I have a two-member DAG, ex1 and ex2. Both have CAS, MBX, and HUB. I have the AD CAS object pointing to ex1 in DNS (15 minute TTL). I also have a split DNS with autodiscover.domain.com and webmail.domain.com pointing to ex1. No load balancer. Firewall rules all point to ex1 (ports 80, 443, 25, 110, 143). Same exact firewall rules are in place but not enabled for ex2.
VMware host failed. Ex1 moved to other host (vMotion, on EMC SAN). Ex2 was on the failed host's local disks.
Most outlook 2007 clients connected to ex2, which was down (a few in the office, myself included, were connected to ex1). Mobile devices stayed connected since they connect to the webmail server, which is configured on ex1.
Emails sent from mobile devices seemed to have been delivered while only ex1 was still functional. After power cycling the failed VMware host, ex2 powered back on and outlook clients reconnected. Once both servers were back up, emails were routed through ex2, where they stuck in queue. This was not noticed until about 8 PM that evening. I rebooted both ex1 and ex2. New emails began to work but the other emails were stuck in queue still. They expired. Most were resent through outlook the next morning as they were in the user's sent items folder. I do not understand why these emails never made it off the ex2 server to our smart host. Emails usually route through this server without issue (I thought that was due to exchange using a HUB other than itself if available, but not sure about that since it appears most users connect to ex2 in Outlook).
I need help setting up / understanding exactly what I need to do to have outlook reconnect to the functional server, whichever it may be, either over https or TCP/IP. I know I'd need to change the CAS DNS setting to the functional server's IP. But what about autodiscover.domain.com and webmail.domain.com? They point to ex1. Should those point to ex2 if ex1 is down?
What about the firewall rules? Should I enable the rules for ex2 that mirror the rules for ex1? Or will that cause conflicts? Should I only enable the ex2 firewall rules if ex1 is down? I was going to NAT the private IP of ex1 and ex2 to the same public IP for outbound. Right now I have the private IP of ex2 going to a different public IP (and that rule is not enabled, which may explain why emails never made it to the smart host). For inbound I was going to NAT the public IP to ex1, then change to ex2 as needed, unless the rules can all be enabled simultaneously without issue (not sure if inbound can be NAT'd to both servers private IP without conflict or other issues).
What would users need to do with outlook 2007? Close and reopen? Reboot? Go into tools and do a repair?

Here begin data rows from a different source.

CaBF5 (C2/c)

CaBF5 was derived from ZnBF5 (C2/c) by replacing Zn by Ca. Relaxed with PBEsol (VASP) in place of PBEsol (our DFT code), this cell has proportions that differ by 5%, so its geometry is uncertain.

Our DFT code relaxed the cell in r2SCAN, with our DFT code's soft PAW datasets, plane waves to 500 eV, Gaussian smearing of 0.02 eV. That geometry also served for the hybrid HSE06 (our DFT code). A copy was also relaxed with PBEsol (our DFT code).

Computing times, on virtual CPUs of a shared AMD EPYC server
Method | k-points | One run
r2SCAN (our DFT code) | 5×5×4 | 58 s on 1 CPU
PBEsol (our DFT code) | 5×5×4 | 42 s on 1 CPU
MS1 (VASP) | 5×5×4 | not given
r2SCAN (our DFT code, second run) | 5×5×4 | 25 s on 1 CPU
DD-r2SCANH (our DFT code) | 3×3×2 | 89 s on 1 CPU
HSE06 (our DFT code) | 3×3×2 | 42 s on 1 CPU
One run is the wall time to compute the 14-atom cell from scratch, at fixed geometry with those k-points, plus any analysis of its bands, orbitals and charges, which differs between methods. One run of DD-r2SCANH (our DFT code) leaves out the run for its permittivity. Semilocal runs correct the energies, forces and stresses of HSE06 (our DFT code) for a coarse k-mesh, and a single run's time leaves them out.

The HSE06 k-mesh is coarse, which can put its gap about 0.05 eV off.

data_CaBF5
_symmetry_space_group_name_H-M 'C2/c'
_symmetry_Int_Tables_number 15
_cell_length_a 8.113
_cell_length_b 7.529
_cell_length_c 7.992
_cell_angle_alpha 90
_cell_angle_beta 118.89
_cell_angle_gamma 90
loop_
_atom_site_label
_atom_site_fract_x
_atom_site_fract_y
_atom_site_fract_z
B1 0 0.1437 0.75
F1 0 0.3343 0.25
F2 0.3665 0.4642 0.1035
F3 0.4097 0.2504 0.3242
Ca1 0.25 0.75 0

Property | r2SCAN | HSE06 | PBEsol
Band gap (eV) | 7.70 | 9.01 | 6.99
Formation energy (eV/atom) | −3.554 | n/a | −3.346
Volume per atom (Å³) | 15.26 | n/a | 16.19
Mean static permittivity | 4.5 | n/a | 4.4
Bulk modulus (GPa) | n/a | n/a | 15
Harmonic-mean electron mass (m_e) | 0.660 | 0.656 | 0.679

In r2SCAN the gap is direct; the valence edge is mainly F p. In VASP, PBEsol gives a volume per atom of 15.60 Å³ (while in our DFT code it gives 16.19 Å³). The hybrid DD-r2SCANH in our DFT code disagrees on the band gap, giving 13.52 eV. Local-orbital LDA in the program CP2K disagrees on the volume per atom, giving 13.79 Å³.

At 0 K, r2SCAN finds no imaginary vibration at the zone centre, though the machine-learned potential SevenNet-0 finds almost no stiffness against one strain.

I really appreciate any help. I have asked similar questions before, and have reviewed them, but unfortunately I am having difficulty putting it all together. I feel as though I am missing some configuration settings, as well as a clear method of executing the manual fail over. To note, I do not mind changing DNS, firewall rules, or anything else manually. Just looking to know exactly what to do.